_TASK OBJECTIVE:_ According to the court opinion below on the propeller castings contract, what does the evidence conclusively establish, under the hybrid analysis, as the dominant factor of the contract?

PowerTech has emphasized the facts that Attwood used the buyer's trade secrets and employed the buyer's tooling to make the castings. These elements do not prevent Attwood from being deemed a manufacturer of "goods." The fact that a manufactured item is custom designed for the buyer's needs and is not readily marketable to others is not dispositive — manufactured goods are still "goods."21

The district court was impressed with the service aspect of the contract. True, Attwood was required to provide foundry services and insure quality control. But labor is "an input into the manufacture of every good."22 Manufacture always involves some services, such as engineering, design, fabrication and inspection.23 "`"Services ... always play an important role in the use of goods, whether it is the service of transforming the raw materials into some usable product or the service of distributing the usable product to a point where it can easily be obtained by the consumer."'"24

We conclude that Attwood's furnishing the propeller castings was indeed a sale of "goods." As stated about a water tower in the Seventh Circuit case noted above, "In the words of the UCC this was a `movable' `thing' `specially manufactured.' That which [the seller] agreed to sell and [the purchaser] agreed to buy was not services but goods as defined in the U.C.C."25 The same can be said much more easily of these castings.

D. Hybrid Analysis: Dominant Factor of Transaction.

As mentioned, we find the hybrid analysis employed by the district court inapposite to such a contract. Were we to employ the hybrid analysis, however, we would reach the same result. "In such hybrid transactions [such as building contracts involving the sale of both services and materials], the question becomes whether the dominant factor or essence of the transaction is the sale of materials or of services."26 We hold alternatively that, under the hybrid analysis, the evidence conclusively establishes that the dominant factor of this contract was a sale of goods.

_INFORMATION GIVEN:_
{"formula": "HfZrO4", "sg": "Pc", "case": "N on O's site, an ordered alloy, in its lowest form at each charge", "xc": "HSE", "remark": "not checked against measurements", "lowest principal value of the elastic dipole (positive if it expands the crystal) (charge -1, Fermi level at the valence band top) [eV]": 0.1, "middle principal value of the elastic dipole (positive if it expands the crystal) (charge -1, Fermi level at the valence band top) [eV]": 5.0, "highest principal value of the elastic dipole (positive if it expands the crystal) (charge -1, Fermi level at the valence band top) [eV]": 5.8}
{"formula": "anatase TiO2", "sg": "I41/amd", "case": "interstitial Mg, in the lowest form on its migration path", "xc": "GGA-PBEsol", "remark": "not checked against measurements", "lowest principal value of the elastic dipole (positive if it expands the crystal) (charge +2, Fermi level at the valence band top) [eV]": 6.1, "middle principal value of the elastic dipole (positive if it expands the crystal) (charge +2, Fermi level at the valence band top) [eV]": 9.2, "highest principal value of the elastic dipole (positive if it expands the crystal) (charge +2, Fermi level at the valence band top) [eV]": 17.8}
{"formula": "monoclinic gallia", "case": "Ti interstitial defect, in the lowest-energy configuration along its migration path", "xc": "GGA-PBEsol", "remark": "a rival form or path lies close; not checked against measurements", "lowest principal value of the elastic dipole (positive if it expands the crystal) (charge +4, Fermi level at the valence band top) [eV]": 1.1, "middle principal value of the elastic dipole (positive if it expands the crystal) (charge +4, Fermi level at the valence band top) [eV]": 16.4, "highest principal value of the elastic dipole (positive if it expands the crystal) (charge +4, Fermi level at the valence band top) [eV]": 27.3}
{"formula": "carbon", "sg": "Fd-3m, cubic", "case": "substitutional Ru, lowest formation energy configuration for each q", "xc": "DD-r2SCAN", "lowest principal value of the elastic dipole (positive if it expands the crystal) (charge +1, Fermi level at the valence band top) [eV]": 34.0, "middle principal value of the elastic dipole (positive if it expands the crystal) (charge +1, Fermi level at the valence band top) [eV]": 34.0, "highest principal value of the elastic dipole (positive if it expands the crystal) (charge +1, Fermi level at the valence band top) [eV]": 40.7}
{"formula": "4H-carborundum", "case": "Pd atom occupying a Si lattice site, lowest formation energy configuration for each q", "xc": "HSE", "remark": "not checked against measurements", "lowest principal value of the elastic dipole (positive if it expands the crystal) (charge 0) [eV]": 3.7, "middle principal value of the elastic dipole (positive if it expands the crystal) (charge 0) [eV]": 11.4, "highest principal value of the elastic dipole (positive if it expands the crystal) (charge 0) [eV]": 12.0}
{"formula": "zinc-blende SiGe", "sg": "F-43m, cubic", "case": "Si monovacancy, chemically ordered alloy, most stable configuration at every charge state", "xc": "r²SCAN", "remark": "the spin is unsure; not checked against measurements", "lowest principal value of the elastic dipole (positive if it expands the crystal) (charge -1, Fermi level at the valence band top) [eV]": -6.7, "middle principal value of the elastic dipole (positive if it expands the crystal) (charge -1, Fermi level at the valence band top) [eV]": -6.7, "highest principal value of the elastic dipole (positive if it expands the crystal) (charge -1, Fermi level at the valence band top) [eV]": -5.2}
{"formula": "CuAu-type GaInAs2", "case": "gallium–arsenic divacancy, chemically ordered alloy, most stable configuration at every charge state", "xc": "HSE", "remark": "not checked against measurements", "lowest principal value of the elastic dipole (positive if it expands the crystal) (charge 0) [eV]": -1.1, "middle principal value of the elastic dipole (positive if it expands the crystal) (charge 0) [eV]": 0.0, "highest principal value of the elastic dipole (positive if it expands the crystal) (charge 0) [eV]": 4.1}
{"formula": "cubic Sc2O3", "sg": "Ia-3", "case": "vacancy of Sc next to interstitial H, in its lowest form at each charge", "xc": "DD-r2SCAN", "remark": "the pair may not be bound; not checked against measurements", "lowest principal value of the elastic dipole (positive if it expands the crystal) (charge -4, Fermi level at the valence band top) [eV]": 16.6, "middle principal value of the elastic dipole (positive if it expands the crystal) (charge -4, Fermi level at the valence band top) [eV]": 16.6, "highest principal value of the elastic dipole (positive if it expands the crystal) (charge -4, Fermi level at the valence band top) [eV]": 23.8}
{"formula": "hcp titanium", "case": "Zr–vacancy pair, in the lowest-energy configuration along its migration path", "xc": "r²SCAN", "remark": "a rival form or path lies close; the same calculation in PBEsol missed its lab check", "lowest principal value of the elastic dipole (positive if it expands the crystal) [eV]": -4.2, "middle principal value of the elastic dipole (positive if it expands the crystal) [eV]": -0.3, "highest principal value of the elastic dipole (positive if it expands the crystal) [eV]": 1.8}
{"formula": "rock-salt titanium mononitride", "case": "complex formed by a Ti monovacancy and a Cu atom occupying a Ti lattice site, in the lowest-energy configuration along its migration path", "xc": "RPBE", "remark": "a rival form or path lies close; not checked against measurements", "lowest principal value of the elastic dipole (positive if it expands the crystal) [eV]": -6.3, "middle principal value of the elastic dipole (positive if it expands the crystal) [eV]": -2.7, "highest principal value of the elastic dipole (positive if it expands the crystal) [eV]": -2.7}
{"formula": "disilicon dinitride oxide", "sg": "Cmc2_1, orthorhombic", "case": "Co atom occupying a Si lattice site, lowest formation energy configuration for each q", "xc": "HSE", "remark": "the supercell may bias an open shell's anisotropy; not checked against measurements", "lowest principal value of the elastic dipole (positive if it expands the crystal) (charge -2, Fermi level at the valence band top) [eV]": 9.2, "middle principal value of the elastic dipole (positive if it expands the crystal) (charge -2, Fermi level at the valence band top) [eV]": 13.9, "highest principal value of the elastic dipole (positive if it expands the crystal) (charge -2, Fermi level at the valence band top) [eV]": 18.4}
{"formula": "theta-copper dialuminide", "sg": "I4/mcm, tetragonal", "case": "Pd atom occupying a Cu lattice site", "xc": "r²SCAN", "remark": "not checked against measurements", "lowest principal value of the elastic dipole (positive if it expands the crystal) [eV]": 3.1, "middle principal value of the elastic dipole (positive if it expands the crystal) [eV]": 3.1, "highest principal value of the elastic dipole (positive if it expands the crystal) [eV]": 4.3}
{"formula": "θ-tantalum mononitride", "sg": "P-6m2, hexagonal", "case": "Rh atom occupying a Ta lattice site", "xc": "RPBE", "remark": "not checked against measurements", "lowest principal value of the elastic dipole (positive if it expands the crystal) [eV]": -0.5, "middle principal value of the elastic dipole (positive if it expands the crystal) [eV]": 2.3, "highest principal value of the elastic dipole (positive if it expands the crystal) [eV]": 2.3}
{"formula": "bixbyite indium sesquioxide", "case": "Au atom occupying an In lattice site, lowest formation energy configuration for each q", "xc": "DD-r2SCAN", "remark": "not checked against measurements", "lowest principal value of the elastic dipole (positive if it expands the crystal) (charge +2, Fermi level at the valence band top) [eV]": -3.7, "middle principal value of the elastic dipole (positive if it expands the crystal) (charge +2, Fermi level at the valence band top) [eV]": -3.7, "highest principal value of the elastic dipole (positive if it expands the crystal) (charge +2, Fermi level at the valence band top) [eV]": -0.7}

_THE COMPLETED TASK:_ A sale of goods.